- [Work instructions]: According to the source text, what is the name of the actress the book is nominally about?
───── Source text
So what is about this book? It reminded me of nothing so much as if Hunter S. Thompson, whacked out on good acid and bad whiskey during a broadway show, started writing a science fiction book right in the theater and then finished it over the course of a jittery and spastic night. The book is extremely disorienting, but it is disorienting in a recognizable way. It may not make a ton of sense, but think about a long and interesting dream you may have had once. This book comes as close as anything I've ever read to being like a dream. It doesn't have a lot of logic, things show up which have no relevance, characters change and morph over time for no particular reason, the story changes and goes to bizarre places and the end is like waking up to a different reality. Which is always disorienting. Nominally this book is about an actress, Cassie Casey, who does theatre and gets caught up in the maneuverings of two wealthy, powerful, interesting and dangerous males who are both being hunted by the US government. Kind of. That's as close to a plot as you're going to get and the story wanders away from it frequently.
──────────
───── Entries supplied
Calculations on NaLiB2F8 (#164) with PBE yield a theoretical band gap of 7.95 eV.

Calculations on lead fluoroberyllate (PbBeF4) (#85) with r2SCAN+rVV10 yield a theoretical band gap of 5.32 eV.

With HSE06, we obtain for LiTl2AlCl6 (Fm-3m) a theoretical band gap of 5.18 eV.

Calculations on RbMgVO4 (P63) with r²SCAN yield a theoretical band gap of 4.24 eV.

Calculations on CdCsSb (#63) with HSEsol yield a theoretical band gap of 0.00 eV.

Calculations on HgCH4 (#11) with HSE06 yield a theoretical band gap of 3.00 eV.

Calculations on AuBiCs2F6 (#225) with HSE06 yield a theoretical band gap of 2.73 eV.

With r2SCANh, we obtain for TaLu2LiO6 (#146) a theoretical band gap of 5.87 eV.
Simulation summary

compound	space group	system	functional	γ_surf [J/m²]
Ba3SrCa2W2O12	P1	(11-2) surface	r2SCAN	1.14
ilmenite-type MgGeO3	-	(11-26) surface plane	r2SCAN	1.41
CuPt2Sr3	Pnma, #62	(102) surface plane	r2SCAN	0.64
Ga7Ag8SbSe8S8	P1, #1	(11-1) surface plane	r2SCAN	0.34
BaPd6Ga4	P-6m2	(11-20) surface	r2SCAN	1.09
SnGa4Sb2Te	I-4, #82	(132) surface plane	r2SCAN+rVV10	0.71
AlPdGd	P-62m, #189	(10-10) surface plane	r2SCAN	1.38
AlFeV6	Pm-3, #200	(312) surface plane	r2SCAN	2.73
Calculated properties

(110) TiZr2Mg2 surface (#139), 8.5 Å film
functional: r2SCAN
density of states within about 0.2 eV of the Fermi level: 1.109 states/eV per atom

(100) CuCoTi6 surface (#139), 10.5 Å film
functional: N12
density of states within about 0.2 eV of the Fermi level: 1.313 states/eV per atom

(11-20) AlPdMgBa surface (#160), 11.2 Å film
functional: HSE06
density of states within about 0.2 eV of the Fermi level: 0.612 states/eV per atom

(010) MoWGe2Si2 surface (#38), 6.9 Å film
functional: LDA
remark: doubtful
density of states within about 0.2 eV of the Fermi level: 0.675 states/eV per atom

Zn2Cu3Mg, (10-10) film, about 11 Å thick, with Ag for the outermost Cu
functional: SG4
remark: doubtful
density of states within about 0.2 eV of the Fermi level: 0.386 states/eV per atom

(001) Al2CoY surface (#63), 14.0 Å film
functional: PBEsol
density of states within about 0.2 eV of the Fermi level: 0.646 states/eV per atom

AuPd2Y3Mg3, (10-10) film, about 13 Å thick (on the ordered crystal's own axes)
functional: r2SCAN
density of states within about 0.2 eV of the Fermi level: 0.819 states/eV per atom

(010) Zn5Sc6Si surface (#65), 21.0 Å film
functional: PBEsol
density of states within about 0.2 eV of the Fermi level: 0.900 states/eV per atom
──────────
───── Entries supplied
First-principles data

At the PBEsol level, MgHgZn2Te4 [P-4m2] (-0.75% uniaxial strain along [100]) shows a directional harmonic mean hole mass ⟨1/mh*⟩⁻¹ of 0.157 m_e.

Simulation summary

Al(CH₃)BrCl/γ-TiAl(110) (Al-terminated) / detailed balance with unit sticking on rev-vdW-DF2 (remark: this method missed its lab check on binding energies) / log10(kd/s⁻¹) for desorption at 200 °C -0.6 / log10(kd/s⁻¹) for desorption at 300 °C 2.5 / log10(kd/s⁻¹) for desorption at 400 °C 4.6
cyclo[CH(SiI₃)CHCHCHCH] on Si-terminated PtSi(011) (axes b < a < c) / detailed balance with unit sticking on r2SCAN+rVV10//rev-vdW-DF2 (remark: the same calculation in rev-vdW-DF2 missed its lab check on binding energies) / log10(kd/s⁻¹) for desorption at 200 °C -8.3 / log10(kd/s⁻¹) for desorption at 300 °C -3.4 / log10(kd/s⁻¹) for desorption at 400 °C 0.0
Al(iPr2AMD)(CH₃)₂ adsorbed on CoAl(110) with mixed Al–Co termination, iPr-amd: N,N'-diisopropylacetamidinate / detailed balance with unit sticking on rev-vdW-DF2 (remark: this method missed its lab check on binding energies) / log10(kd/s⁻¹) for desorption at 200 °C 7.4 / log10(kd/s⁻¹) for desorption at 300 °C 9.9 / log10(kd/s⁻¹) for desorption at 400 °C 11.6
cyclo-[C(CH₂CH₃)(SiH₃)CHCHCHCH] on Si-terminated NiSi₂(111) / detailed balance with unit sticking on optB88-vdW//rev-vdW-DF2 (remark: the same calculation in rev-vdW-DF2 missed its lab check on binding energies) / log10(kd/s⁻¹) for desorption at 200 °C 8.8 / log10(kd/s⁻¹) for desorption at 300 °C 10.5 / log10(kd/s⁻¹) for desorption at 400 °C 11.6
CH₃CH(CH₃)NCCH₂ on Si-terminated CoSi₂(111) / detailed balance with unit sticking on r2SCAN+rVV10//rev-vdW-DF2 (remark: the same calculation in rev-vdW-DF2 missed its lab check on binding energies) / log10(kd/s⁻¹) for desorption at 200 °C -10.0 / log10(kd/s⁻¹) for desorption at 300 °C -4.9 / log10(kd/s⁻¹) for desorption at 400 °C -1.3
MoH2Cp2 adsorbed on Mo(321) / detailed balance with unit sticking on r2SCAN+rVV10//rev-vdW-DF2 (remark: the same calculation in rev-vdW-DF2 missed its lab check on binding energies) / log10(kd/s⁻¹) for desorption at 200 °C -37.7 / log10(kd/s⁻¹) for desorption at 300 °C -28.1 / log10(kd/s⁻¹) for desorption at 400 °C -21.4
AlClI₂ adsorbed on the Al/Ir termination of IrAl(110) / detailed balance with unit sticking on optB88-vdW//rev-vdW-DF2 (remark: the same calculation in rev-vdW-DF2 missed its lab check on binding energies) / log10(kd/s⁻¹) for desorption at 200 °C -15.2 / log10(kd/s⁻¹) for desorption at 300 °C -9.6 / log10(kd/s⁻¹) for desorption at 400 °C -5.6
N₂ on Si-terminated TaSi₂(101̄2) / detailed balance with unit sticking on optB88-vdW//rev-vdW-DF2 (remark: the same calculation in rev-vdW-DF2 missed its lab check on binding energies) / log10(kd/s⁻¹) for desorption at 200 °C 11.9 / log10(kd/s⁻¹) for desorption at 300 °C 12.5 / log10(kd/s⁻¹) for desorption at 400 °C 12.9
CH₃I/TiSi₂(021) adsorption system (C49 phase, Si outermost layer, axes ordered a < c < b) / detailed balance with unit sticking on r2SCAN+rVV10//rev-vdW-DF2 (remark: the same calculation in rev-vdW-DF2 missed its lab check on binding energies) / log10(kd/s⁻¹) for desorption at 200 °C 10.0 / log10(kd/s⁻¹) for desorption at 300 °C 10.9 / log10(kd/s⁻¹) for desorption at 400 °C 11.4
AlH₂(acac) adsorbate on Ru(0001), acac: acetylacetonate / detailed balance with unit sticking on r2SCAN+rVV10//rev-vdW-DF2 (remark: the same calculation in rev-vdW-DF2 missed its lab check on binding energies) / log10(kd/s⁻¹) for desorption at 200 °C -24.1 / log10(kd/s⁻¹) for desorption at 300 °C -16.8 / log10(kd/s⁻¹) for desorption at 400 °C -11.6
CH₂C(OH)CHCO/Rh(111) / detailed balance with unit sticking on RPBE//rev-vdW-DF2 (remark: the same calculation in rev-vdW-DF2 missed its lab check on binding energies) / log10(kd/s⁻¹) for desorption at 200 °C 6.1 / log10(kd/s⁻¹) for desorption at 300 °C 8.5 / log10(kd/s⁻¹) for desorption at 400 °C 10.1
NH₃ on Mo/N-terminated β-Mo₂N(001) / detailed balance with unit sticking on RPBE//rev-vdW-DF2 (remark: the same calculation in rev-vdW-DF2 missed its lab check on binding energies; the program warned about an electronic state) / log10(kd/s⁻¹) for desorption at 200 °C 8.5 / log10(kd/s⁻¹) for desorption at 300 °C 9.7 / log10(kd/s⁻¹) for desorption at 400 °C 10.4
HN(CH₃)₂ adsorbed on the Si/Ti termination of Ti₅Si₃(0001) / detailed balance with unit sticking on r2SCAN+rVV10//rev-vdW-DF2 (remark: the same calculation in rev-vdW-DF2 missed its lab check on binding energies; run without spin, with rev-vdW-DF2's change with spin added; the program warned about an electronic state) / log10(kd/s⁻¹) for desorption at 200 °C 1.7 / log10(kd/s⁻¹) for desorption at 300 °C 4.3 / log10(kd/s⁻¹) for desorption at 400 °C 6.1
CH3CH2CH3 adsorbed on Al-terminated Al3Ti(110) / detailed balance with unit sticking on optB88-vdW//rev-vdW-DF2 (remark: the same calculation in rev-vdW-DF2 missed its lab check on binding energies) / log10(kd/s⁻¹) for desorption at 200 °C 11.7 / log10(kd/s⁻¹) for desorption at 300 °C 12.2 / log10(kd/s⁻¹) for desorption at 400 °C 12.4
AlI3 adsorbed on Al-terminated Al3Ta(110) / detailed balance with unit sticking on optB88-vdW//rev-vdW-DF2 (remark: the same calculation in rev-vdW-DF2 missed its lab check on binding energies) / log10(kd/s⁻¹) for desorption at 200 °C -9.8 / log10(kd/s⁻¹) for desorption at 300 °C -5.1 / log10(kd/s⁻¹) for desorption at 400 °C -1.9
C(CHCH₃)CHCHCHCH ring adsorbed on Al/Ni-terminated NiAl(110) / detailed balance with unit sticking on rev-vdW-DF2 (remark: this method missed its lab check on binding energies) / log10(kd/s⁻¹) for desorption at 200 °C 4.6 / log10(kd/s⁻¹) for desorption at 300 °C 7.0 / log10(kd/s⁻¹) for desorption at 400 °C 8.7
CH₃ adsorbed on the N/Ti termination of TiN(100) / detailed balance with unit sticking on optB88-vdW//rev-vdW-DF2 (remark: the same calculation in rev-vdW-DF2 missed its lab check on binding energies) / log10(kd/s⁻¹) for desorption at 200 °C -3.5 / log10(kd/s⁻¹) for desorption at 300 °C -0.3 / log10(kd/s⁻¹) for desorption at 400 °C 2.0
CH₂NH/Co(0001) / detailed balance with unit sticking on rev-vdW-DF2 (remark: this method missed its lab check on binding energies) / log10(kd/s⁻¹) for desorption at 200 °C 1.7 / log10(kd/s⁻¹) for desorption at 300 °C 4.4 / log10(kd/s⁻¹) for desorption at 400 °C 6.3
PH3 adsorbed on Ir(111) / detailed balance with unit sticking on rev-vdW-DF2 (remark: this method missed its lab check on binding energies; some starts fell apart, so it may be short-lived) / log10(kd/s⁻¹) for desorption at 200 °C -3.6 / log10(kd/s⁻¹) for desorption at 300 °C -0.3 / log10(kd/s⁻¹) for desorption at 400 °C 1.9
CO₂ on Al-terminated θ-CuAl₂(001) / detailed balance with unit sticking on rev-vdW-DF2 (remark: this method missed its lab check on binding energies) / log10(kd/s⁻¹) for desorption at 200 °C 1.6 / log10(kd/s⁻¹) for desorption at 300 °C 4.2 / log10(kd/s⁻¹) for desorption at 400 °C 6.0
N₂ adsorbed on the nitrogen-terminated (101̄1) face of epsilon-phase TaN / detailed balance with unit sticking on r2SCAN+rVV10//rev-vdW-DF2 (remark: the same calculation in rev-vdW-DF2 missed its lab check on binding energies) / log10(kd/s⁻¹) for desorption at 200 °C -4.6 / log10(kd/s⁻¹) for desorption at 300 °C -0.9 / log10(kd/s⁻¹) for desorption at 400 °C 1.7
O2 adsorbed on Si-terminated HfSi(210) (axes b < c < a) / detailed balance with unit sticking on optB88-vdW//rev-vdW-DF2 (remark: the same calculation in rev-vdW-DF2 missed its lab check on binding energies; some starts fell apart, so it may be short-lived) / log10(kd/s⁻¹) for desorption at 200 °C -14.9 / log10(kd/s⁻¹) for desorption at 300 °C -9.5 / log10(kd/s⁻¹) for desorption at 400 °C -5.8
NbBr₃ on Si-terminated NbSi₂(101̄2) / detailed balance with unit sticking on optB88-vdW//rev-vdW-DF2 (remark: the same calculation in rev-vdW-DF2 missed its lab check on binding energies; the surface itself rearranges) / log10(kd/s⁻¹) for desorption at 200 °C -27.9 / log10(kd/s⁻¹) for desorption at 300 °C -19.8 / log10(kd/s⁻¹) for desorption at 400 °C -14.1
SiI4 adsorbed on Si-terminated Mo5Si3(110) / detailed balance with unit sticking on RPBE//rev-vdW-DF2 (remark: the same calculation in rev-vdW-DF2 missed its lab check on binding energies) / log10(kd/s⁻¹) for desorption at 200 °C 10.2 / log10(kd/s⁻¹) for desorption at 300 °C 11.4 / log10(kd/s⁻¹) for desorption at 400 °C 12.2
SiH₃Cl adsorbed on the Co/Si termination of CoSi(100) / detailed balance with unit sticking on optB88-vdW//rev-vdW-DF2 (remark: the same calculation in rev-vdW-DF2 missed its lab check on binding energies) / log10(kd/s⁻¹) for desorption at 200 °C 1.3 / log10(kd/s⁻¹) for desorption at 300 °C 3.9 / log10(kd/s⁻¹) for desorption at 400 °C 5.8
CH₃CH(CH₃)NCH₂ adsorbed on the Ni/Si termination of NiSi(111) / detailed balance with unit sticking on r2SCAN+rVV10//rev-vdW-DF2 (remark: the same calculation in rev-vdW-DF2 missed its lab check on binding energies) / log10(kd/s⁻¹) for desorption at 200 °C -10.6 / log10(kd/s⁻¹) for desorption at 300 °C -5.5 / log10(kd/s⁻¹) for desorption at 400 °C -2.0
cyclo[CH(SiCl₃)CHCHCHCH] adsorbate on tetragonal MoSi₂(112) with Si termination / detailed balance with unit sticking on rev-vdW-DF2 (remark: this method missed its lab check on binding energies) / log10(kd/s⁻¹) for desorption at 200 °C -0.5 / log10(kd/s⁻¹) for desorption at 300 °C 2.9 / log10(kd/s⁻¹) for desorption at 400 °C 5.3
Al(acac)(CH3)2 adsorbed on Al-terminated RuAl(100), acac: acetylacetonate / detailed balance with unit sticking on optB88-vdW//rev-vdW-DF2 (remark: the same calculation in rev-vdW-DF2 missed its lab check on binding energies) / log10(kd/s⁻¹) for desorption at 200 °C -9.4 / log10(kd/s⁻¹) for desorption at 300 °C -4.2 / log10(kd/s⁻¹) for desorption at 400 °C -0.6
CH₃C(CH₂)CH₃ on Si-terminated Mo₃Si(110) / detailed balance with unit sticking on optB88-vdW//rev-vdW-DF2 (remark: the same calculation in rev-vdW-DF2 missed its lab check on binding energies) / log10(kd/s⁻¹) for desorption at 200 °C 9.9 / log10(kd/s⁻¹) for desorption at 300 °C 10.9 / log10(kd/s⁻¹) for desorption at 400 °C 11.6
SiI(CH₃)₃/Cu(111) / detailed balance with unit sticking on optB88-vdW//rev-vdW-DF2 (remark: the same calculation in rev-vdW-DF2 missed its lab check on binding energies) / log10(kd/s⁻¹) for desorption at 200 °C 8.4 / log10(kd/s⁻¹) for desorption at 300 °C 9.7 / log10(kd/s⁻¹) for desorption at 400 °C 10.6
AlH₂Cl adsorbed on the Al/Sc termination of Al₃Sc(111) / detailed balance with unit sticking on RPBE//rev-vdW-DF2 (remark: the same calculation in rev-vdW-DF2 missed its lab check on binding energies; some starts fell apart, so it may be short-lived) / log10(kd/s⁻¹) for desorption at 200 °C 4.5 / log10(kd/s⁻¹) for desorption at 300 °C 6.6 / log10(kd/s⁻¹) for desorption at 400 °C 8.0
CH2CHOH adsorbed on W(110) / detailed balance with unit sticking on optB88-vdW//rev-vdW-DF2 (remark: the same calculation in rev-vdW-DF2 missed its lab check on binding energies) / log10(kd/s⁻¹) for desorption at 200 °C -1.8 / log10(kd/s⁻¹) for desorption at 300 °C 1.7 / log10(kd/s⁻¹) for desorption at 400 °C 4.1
──────────
- [Finished exercise]: Cassie Casey